Take the holidays and toss in a month of shit eating and no exercising, add in some finals, a stressful busy holiday and an insane travel schedule plus the early onset of winter semester and you’ve got one (slightly fatter), manically unhappy girl.

I knew I had to make a change, I knew I needed to suck it up and join the gym again and stop buying any junk food including tortilla chips and salsa and start eating better and taking vitamins.  But when buried in what feels like a 10 mile hole, it is difficult to even begin to consider the climb out.

I opened their website this morning and almost cried out in happiness at the site of the new January class schedule.  7:30 Monday nights.  Taught by J, my favorite instructor.  I knew I probably needed to study tonight.  I knew I needed to reach the 4 chapters assigned this week and start the two papers.  And decide which accounting method I’m using for my final case study.

I threw on some yoga pants, grabbed my mat and walked 3 blocks.  My body almost screamed in both pain and joy from the familiar movements, the flow, the breaths.  The breaths.  It was like I hadn’t been breathing, or something.

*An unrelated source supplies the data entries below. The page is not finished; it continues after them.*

| Crystal | Space group | Case | Theory | Remark | Result |
|---|---|---|---|---|---|
| AsSbTe glass (atomic ratio As:Sb:Te = 21:21:58) | - | - | ML-HSE06 | a learned potential made the glass | predicted Eg excluding tail states 1.23 eV |
| Mo3Ta in contact with ZrO2 | - | - | ML-r2SCAN | a learned potential made the glass | work of adhesion Wad for rigid separation 3.10 J/m2 |
| Sc2SrAl2Si2 | #71 | - | ML-r2SCAN | - | G-modulus 50 GPa |
| TiCuSi3 | I4mm | - | ML-LDA | - | heat of formation -0.34 eV atom⁻¹ |
| Pm-3m Cu3Au(100) on Pmc21 ScAlN2(110) [wurtzite (10-10)], fit 4 | - | - | ML-r2SCAN+rVV10 with HSE06 band edges | this method failed a lab check | n-SBH 2.09 eV |
| crystalline Ir3W on amorphous HfO2 | - | - | ML-r2SCAN | a learned potential made the glass; this method failed a lab check | Φm,eff 4.72 eV |
| LaCuP2 | #129 | (001) surface | ML-r2SCAN | - | surface energy 1.10 J/m2 |
| InAs/In0.0625Al0.875Ga0.0625N on GaN(10−10) | - | - | ML-HSE06+SOC | this method failed a lab check | VBM of the first layer relative to the second layer 1.75 eV |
Properties predicted by machine learning (not calculations)

[ML-r2SCAN+rVV10] PbCu2S2(210) surface (Pnma): ionization potential = 4.44 eV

# Output of a DFT surrogate for real and hypothetical materials (not simulated directly)

[ML-HSE06] HfTi2GeO8 [C2], oxygen monovacancy (remark: further charges may be stable): (0/−1) thermodynamic transition level above the valence band edge = 3.94 eV
[ML-HSE06 + SOC] ZnS0.3125Se0.6875–AlAs0.5625P0.4375 heterointerface, coherently strained to (110)-oriented GaAs (remark: this method failed a lab check): conduction band discontinuity ΔEc (positive if higher in AlAs0.5625P0.4375) = 0.09 eV
[ML-r2SCAN] interface between crystalline CdTi and HfO2 (remark: a learned potential made the glass; this method failed a lab check): effective gate work function φm,eff = 3.66 eV
[an ML model of a dielectric-dependent hybrid + SOC] PbSnO3–BaTiO3 heterointerface, coherently strained to (001)-oriented SrZrO3 (remark: this method failed a lab check): conduction band discontinuity ΔEc (positive if higher in BaTiO3) = -0.17 eV
[ML-r2SCAN] W3Sc on amorphous SiO2 (remark: a learned potential made the glass): unrelaxed interfacial separation energy per unit area = 2.86 J/m^2
[ML-HSE06] SrNiPdO4 (101) surface [Imma], from the bulk band edges: ionization energy = 3.06 eV
[ML-HSE06] Ag2BiKSe4 [I-42m]: estimated bandgap = 0.00 eV
[ML-r2SCAN] SrCd2Sb2 (001) surface [P4/nmm]: work function Φ = 3.64 eV
[ML-r2SCAN+rVV10] Ir(110)/antimonene monolayer contact: unrelaxed separation energy per unit area = 3.72 J/m^2
[ML-PBEsol] Mn4InAs3 [P63/mmc], (10-12) surface: surface energy σ = 1.21 J/m^2
[ML-r2SCAN] ZrTiTe6O16 [P1]: high-frequency dielectric constant = 4.77
[ML-r2SCAN+rVV10 with HSE06 band edges] monolayer ZrS2 on TiTe2 (remark: this method failed a lab check): Ec − EF at the interface = 0.28 eV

I have turned to yoga the way some might turn to running or writing or retreating or singing – for relief, for comfort, for a reassurance that I have strength left.  I have laid down, at the end of practice, during shavasana and felt the most intensely peaceful I’ve ever felt in my entire existence.  When my grandmother died, and I found myself curled in a ball most nights with nothing but sadness and confusion running through my heart, I practically crawled back to yoga, made myself move again, breathe again, feel open again.  I laid down during shavasana and cried, silently, and the instructor came over and laid her hand on the top of my head.  I said nothing, she said nothing.  It was one of the kindest gestures I’ve ever encountered.

I can’t say exactly what it is, really.  I can say that it is with absolute certainty that I believe body and soul are inextricably connected – if for no other reason, then because of the innate and intricate peace I feel when I practice.

I stretch, I bend, I breathe – I am alive, again.